Review: It’s difficult to remember life before an unconscionable amount of pictures and videos of people having sex weren’t readily available at our fingertips. It’s a fascination as natural as our own bodies. For as long as people have been able perform the act, there has always been an audience to watch it. If you told a younger, newly pubescent version of me that the internet was invented for porn, I’d probably believe you. That’s why it’s easy to believe George Gallo’s saga that the birth of cyber credit card transactions, a modern internet ritual, came from the need to watch people screw. While I wasn’t expecting a reflection of actual events, this is only an “inspired by actual events” movie after all, I was fully ready to invest in the possibility that porn led to such an innovative daily business custom. By the time the credits rolled, I didn’t even care if it were true. I just wanted to leave.
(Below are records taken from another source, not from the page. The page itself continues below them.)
N -1.378 -1.976 10.886
N 2.38 -0.206 10.884
Si -2.424 1.161 10.906
Si 2.21 1.516 10.886
N -1.012 2.169 10.892

A periodic cell (N96P2Si70, charge +2), relaxed in DD-r2SCAN (24.8% exact exchange):
168
Lattice="0 -13.1054 0 11.3496 -6.5527 0 -3.7832 6.5527 11.5686" pbc="T T T"
N 8.579 -15.28 0.726
Si 5.372 -14.621 0.725
Si 9.966 -14.254 0.724
N 5.216 -12.89 0.74
N 1.373 -11.138 0.727
N 8.925 -11.149 0.717
Si -0.209 -10.443 0.722
Si 7.373 -10.435 0.715
N -0.004 -8.732 0.733
N 4.802 -8.722 0.726
Si 1.578 -8.057 0.723
Si 9.158 -8.058 0.716
Si 6.196 -7.725 0.719
N 8.96 -6.35 0.721
N 1.388 -6.344 0.727
N 5.141 -4.638 0.743
Si 3.568 -3.898 0.727
N 1.007 -2.16 0.729
N 3.789 -2.188 0.725
Si 2.412 -1.152 0.723
N 7.572 -8.738 0.758
Si 9.758 -11.588 2.149
Si 3.981 -9.209 2.148
N 10.338 -17.502 2.171
Si 7.775 -15.78 2.168
N 6.196 -15.085 2.171
N 2.399 -13.305 2.17
N 9.914 -13.298 2.178
Si 5.143 -11.973 2.185
Si 2.198 -11.592 2.17
N 3.798 -10.91 2.187
N 6.58 -10.915 2.242
N 2.425 -8.498 2.176
N 9.962 -8.529 2.174
Si 1.361 -5.403 2.172
Si 8.947 -5.408 2.164
Si 5.976 -5.037 2.188
N -0.022 -4.364 2.188
N 2.751 -4.382 2.171
N 7.559 -4.391 2.174
Si 0.21 -2.657 2.171
N 6.171 -6.819 2.252
N 8.579 -15.291 3.615
Si 5.367 -14.641 3.615
Si 9.964 -14.26 3.614
N 5.199 -12.913 3.615
N 1.376 -11.136 3.617
N 8.864 -11.079 3.614
P 7.346 -10.455 3.615
Si -0.209 -10.444 3.615
N 7.501 -8.768 3.616
N -0.005 -8.734 3.613
N 4.841 -8.696 3.615
Si 1.573 -8.057 3.616
Si 9.174 -8.053 3.615
P 6.162 -7.728 3.616
N 8.944 -6.364 3.614
N 1.386 -6.345 3.617
N 5.128 -4.613 3.616
Si 3.549 -3.89 3.617
N 1.005 -2.151 3.616
N 3.779 -2.188 3.617
Si 2.411 -1.144 3.617
Si 5.143 -11.972 5.045
N 3.798 -10.91 5.044
N 6.58 -10.915 4.987
N 6.17 -6.819 4.98
N -1.435 -6.746 5.049
Si 5.976 -5.037 5.043
N -0.021 -4.364 5.045
Si 2.199 -11.592 5.064
Si 3.981 -9.209 5.083
N 2.425 -8.498 5.055
Si 1.361 -5.403 5.062
Si 8.947 -5.407 5.064
Si -1.592 -5.035 5.079
N 2.75 -4.381 5.063
N 7.559 -4.391 5.055
Si 0.21 -2.657 5.06
Si 7.776 -2.675 5.062
N -1.388 -1.976 5.057
N 6.196 -1.98 5.06
N 2.399 -0.199 5.065
N -1.012 2.156 5.058
N 8.579 -15.28 6.504
N 5.217 -12.89 6.49
N 1.374 -11.138 6.508
N 8.926 -11.148 6.51
Si -0.209 -10.443 6.507
Si 7.374 -10.435 6.514
N -0.004 -8.733 6.49
N 4.802 -8.723 6.505
N 7.572 -8.738 6.474
Si 1.578 -8.058 6.509
Si 9.158 -8.057 6.514
Si -1.383 -7.702 6.503
Si 6.196 -7.725 6.513
N 8.958 -6.35 6.506
N 1.39 -6.344 6.507
N 5.139 -4.639 6.488
Si 3.567 -3.897 6.506
N 1.007 -2.159 6.504
N 3.789 -2.188 6.51
Si 5.373 -1.516 6.505
Si 2.412 -1.151 6.511
Si 5.157 -11.954 7.949
N 3.783 -10.921 7.944
N 6.549 -10.929 7.935
N -1.406 -6.76 7.949
N 6.171 -6.765 7.934
Si 5.983 -5.046 7.946
N 7.562 -4.37 7.948
Si 3.985 -9.215 7.962
N 2.415 -8.507 7.95
Si 1.372 -5.403 7.957
Si -1.582 -5.047 7.963
N -0.004 -4.367 7.95
N 2.767 -4.385 7.957
Si 0.209 -2.659 7.954
Si 7.776 -2.662 7.955
N -1.371 -1.961 7.954
N 6.196 -1.964 7.951
N 2.39 -0.206 7.958
Si -2.409 1.152 7.957
Si 2.198 1.51 7.958
N -1.012 2.163 7.951
Si 7.358 -10.444 9.397
N 0.001 -8.739 9.395
N 4.797 -8.719 9.398
N 7.567 -8.737 9.39
Si 1.582 -8.063 9.401
Si -1.374 -7.705 9.398
Si 6.192 -7.705 9.396
N 1.403 -6.345 9.406
N -2.418 -4.595 9.4
N 5.146 -4.602 9.391
Si 3.573 -3.891 9.401
N 1.013 -2.163 9.401
N 3.785 -2.185 9.414
Si -2.2 -1.507 9.402
Si 5.368 -1.511 9.396
Si 2.412 -1.151 9.404
N -2.387 0.207 9.4
N 5.188 0.207 9.392
N 1.368 1.953 9.408
Si -0.209 2.659 9.401
N -2.771 4.386 9.4
Si 5.157 -11.953 10.84
N 3.78 -10.923 10.849
N 6.553 -10.94 10.843
Si 3.991 -9.215 10.846
N 2.414 -8.515 10.847
N -1.395 -6.76 10.847
N 6.159 -6.76 10.843
Si 1.372 -5.402 10.849
Si -1.586 -5.045 10.847
Si 5.985 -5.046 10.832
Si 0.202 -2.662 10.837
Si 7.776 -2.66 10.845
N 6.195 -1.963 10.846
Si -2.411 1.151 10.847
N -1.014 2.165 10.848
N -0.001 -4.368 10.855
N 2.765 -4.377 10.863
N 7.562 -4.367 10.852
N -1.369 -1.955 10.85
N 2.391 -0.211 10.867
Si 2.2 1.508 10.852

A periodic cell (N96P2Si70), relaxed in DD-r2SCAN (24.8% exact exchange):
168
Lattice="0 -13.1054 0 11.3496 -6.5527 0 -3.7832 6.5527 11.5686" pbc="T T T"
N 8.575 -15.269 0.725
Si 5.375 -14.612 0.726
Si 9.969 -14.254 0.721
N 5.193 -12.893 0.733
N 1.368 -11.145 0.724
N 8.941 -11.136 0.726
Si -0.21 -10.442 0.717
Si 7.373 -10.428 0.745
N -0.007 -8.734 0.711
N 4.806 -8.724 0.726
Si 1.576 -8.066 0.703
Si 6.207 -7.704 0.739
N 1.394 -6.349 0.713
N 8.954 -6.322 0.737
N 5.146 -4.604 0.726
Si 3.573 -3.895 0.722
N 1.068 -2.215 0.711
N 3.798 -2.186 0.725
Si 2.424 -1.154 0.722
N 7.593 -8.732 0.758
Si 9.172 -8.031 0.811
N 10.327 -17.478 2.162
Si 7.767 -15.755 2.172
N 6.199 -15.051 2.175
N 2.379 -13.317 2.172
N 9.932 -13.309 2.173
Si 5.154 -11.964 2.186
Si 2.202 -11.594 2.171
Si 9.745 -11.597 2.169
N 6.6 -10.985 2.228
N 3.792 -10.92 2.167
Si 3.979 -9.201 2.171
N 2.396 -8.517 2.151
N 10.121 -8.369 2.226
N 6.177 -6.77 2.181
Si 1.368 -5.416 2.164
Si 8.906 -5.36 2.163
Si 5.965 -5.062 2.177
N -0.021 -4.385 2.172
N 2.761 -4.396 2.165
N 7.537 -4.352 2.178
Si 0.266 -2.699 2.157
N 8.573 -15.269 3.618
Si 5.366 -14.624 3.623
Si 9.969 -14.259 3.615
N 5.165 -12.911 3.62
N 1.384 -11.119 3.615
N 8.866 -11.145 3.616
Si -0.209 -10.447 3.612
P 7.358 -10.4 3.617
N 7.454 -8.873 3.617
N -0.007 -8.736 3.612
N 4.733 -8.676 3.613
Si 1.578 -8.072 3.61
Si 6.222 -7.76 3.615
N 1.394 -6.353 3.614
N 8.936 -6.32 3.613
N 5.132 -4.605 3.617
Si 3.559 -3.898 3.618
N 1.101 -2.278 3.616
N 3.793 -2.193 3.619
Si 2.422 -1.159 3.617
P -1.026 -0.761 3.615
N 6.601 -10.985 5.006
N -1.228 -1.816 5.004
Si 5.155 -11.965 5.054
Si 2.202 -11.595 5.06
N 3.792 -10.92 5.066
Si 3.98 -9.202 5.056
N 2.397 -8.517 5.068
N -1.418 -6.756 5.057
N 6.177 -6.769 5.05
Si 1.368 -5.415 5.065
Si 8.906 -5.36 5.063
Si 5.965 -5.062 5.056
Si -1.605 -5.044 5.062
N -0.021 -4.385 5.058
N 2.761 -4.395 5.071
N 7.536 -4.352 5.053
Si 0.266 -2.698 5.074
Si 7.766 -2.649 5.064
N 6.198 -1.946 5.071
N 2.38 -0.212 5.062
N -1.023 2.18 5.062
Si 9.172 -8.031 6.418
N 8.573 -15.268 6.511
N 5.195 -12.894 6.507
N 1.369 -11.146 6.507
N 8.941 -11.135 6.505
Si -0.209 -10.443 6.506
Si 7.373 -10.428 6.488
N -0.007 -8.734 6.51
N 4.808 -8.726 6.501
N 7.593 -8.731 6.476
Si 1.576 -8.064 6.512
Si -1.381 -7.701 6.508
Si 6.207 -7.704 6.492
N 1.395 -6.347 6.516
N 8.952 -6.323 6.489
N 5.145 -4.604 6.507
Si 3.572 -3.894 6.516
N 1.068 -2.214 6.521
N 3.798 -2.187 6.515
Si 5.374 -1.508 6.523
Si 2.425 -1.155 6.513
N 6.557 -10.932 7.93
Si 3.997 -9.212 7.949
N 6.17 -6.762 7.947
Si 0.214 -2.657 7.95
N -1.358 -1.941 7.9
Si -2.411 1.154 7.945
Si 5.161 -11.952 7.954
N 3.785 -10.92 7.955
N 2.418 -8.51 7.955
N -1.406 -6.755 7.953
Si 1.376 -5.4 7.962
Si -1.579 -5.038 7.955
Si 5.982 -5.046 7.951
N 0.001 -4.366 7.957
N 2.774 -4.389 7.969
N 7.563 -4.366 7.951
Si 7.772 -2.659 7.96
N 6.198 -1.954 7.976
N 2.388 -0.207 7.956
Si 2.202 1.51 7.954
N -1.012 2.167 7.951
Si 7.359 -10.44 9.387
N 0.002 -8.735 9.399
N 4.801 -8.719 9.398
N 7.573 -8.735 9.382
Si 1.586 -8.061 9.402
Si -1.374 -7.702 9.4
Si 6.196 -7.702 9.393
N 1.405 -6.343 9.41
N -2.414 -4.591 9.397
N 5.153 -4.594 9.402
Si 3.577 -3.89 9.415
N 1.015 -2.163 9.4
N 3.79 -2.183 9.419
Si -2.191 -1.51 9.362
Si 5.374 -1.508 9.436
Si 2.413 -1.15 9.406
N -2.381 0.206 9.387
N 5.192 0.21 9.403
N 1.371 1.957 9.401
Si -0.206 2.66 9.398
N -2.771 4.389 9.402
Si 5.157 -11.951 10.848
N 3.781 -10.918 10.848
N 6.554 -10.936 10.836
Si 3.993 -9.213 10.844
N 2.419 -8.507 10.848
N -1.399 -6.757 10.847
N 6.162 -6.757 10.844
Si -1.583 -5.039 10.846
Si 5.988 -5.04 10.844
N 0 -4.366 10.847
N 7.568 -4.368 10.841
Si 0.211 -2.656 10.846
N -1.368 -1.957 10.824
Si -2.407 1.149 10.835
N -1.009 2.16 10.841
Si 1.377 -5.396 10.856
N 2.774 -4.379 10.873
Si 7.78 -2.659 10.852
N 6.207 -1.941 10.898
N 2.39 -0.21 10.853
Si 2.2 1.506 10.851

So what went wrong? This is fascinating material here, true or not. As a character study alone you had me sold, not just in those early capitalistic engineers of internet porn but in Luke Wilson’s self proclaimed ‘Winstone Wolf’ protagonist bent on finding reasonable resolutions to any given dilemma. Add to that they throw in scantily dressed ladies, a pissed off Russian mob, terrorism, feds and a dozen excellent (if not obvious) pop tunes pulled right off the Scorsese shelf to color the canvas. Unfortunately none of this otherwise pulpy icing could save the film from a screenplay so mannered and contrived that taking out expositionary dialogue would render the running time to fifteen minutes.
From the first frame we follow Luke Wilson’s character Jack Harris and are accompanied by his voice over narration for the better part of every scene, even the scenes he wasn’t or isn’t present in. I usually love these. This is classic untrustworthy narrator territory and it’s still ripe for the taking. It’s obvious five minutes in that Gallo’s storytelling, pacing and visual influences come from GOODFELLAS and there is absolutely no shame in that, in fact there is a moment I couldn’t help but assume was a direct tip of the hat- at one point we cut to a low shot of sharply dressed mobsters leaning against a car at an airport while a plane flies overhead to a title card reading “FIVE YEARS LATER”. That’s all well and good. But the untrustworthy narrator in its definition requires both character and style- of which there is sadly not much to be found here. While the voice over to Scorsese’s GOODFELLAS and CASINO were colorful, adding layers and nuance to the imagery and performances on the screen, the narration in MIDDLE MEN supplies nothing more than the broadest strokes of simple exposition. It’s especially upsetting because I think Luke Wilson is really quite good here, it’s undeniable that he has a strong screen presence and it’s a shame that they overshadow it with continuous voice over banter the likes of which I can only compare to a DVD commentary reading of the accompanying spark-notes. If Luke Wilson’s monotone never-ending voice over was half as compelling as they must think it is than I would have upgraded my Verizon plan months ago.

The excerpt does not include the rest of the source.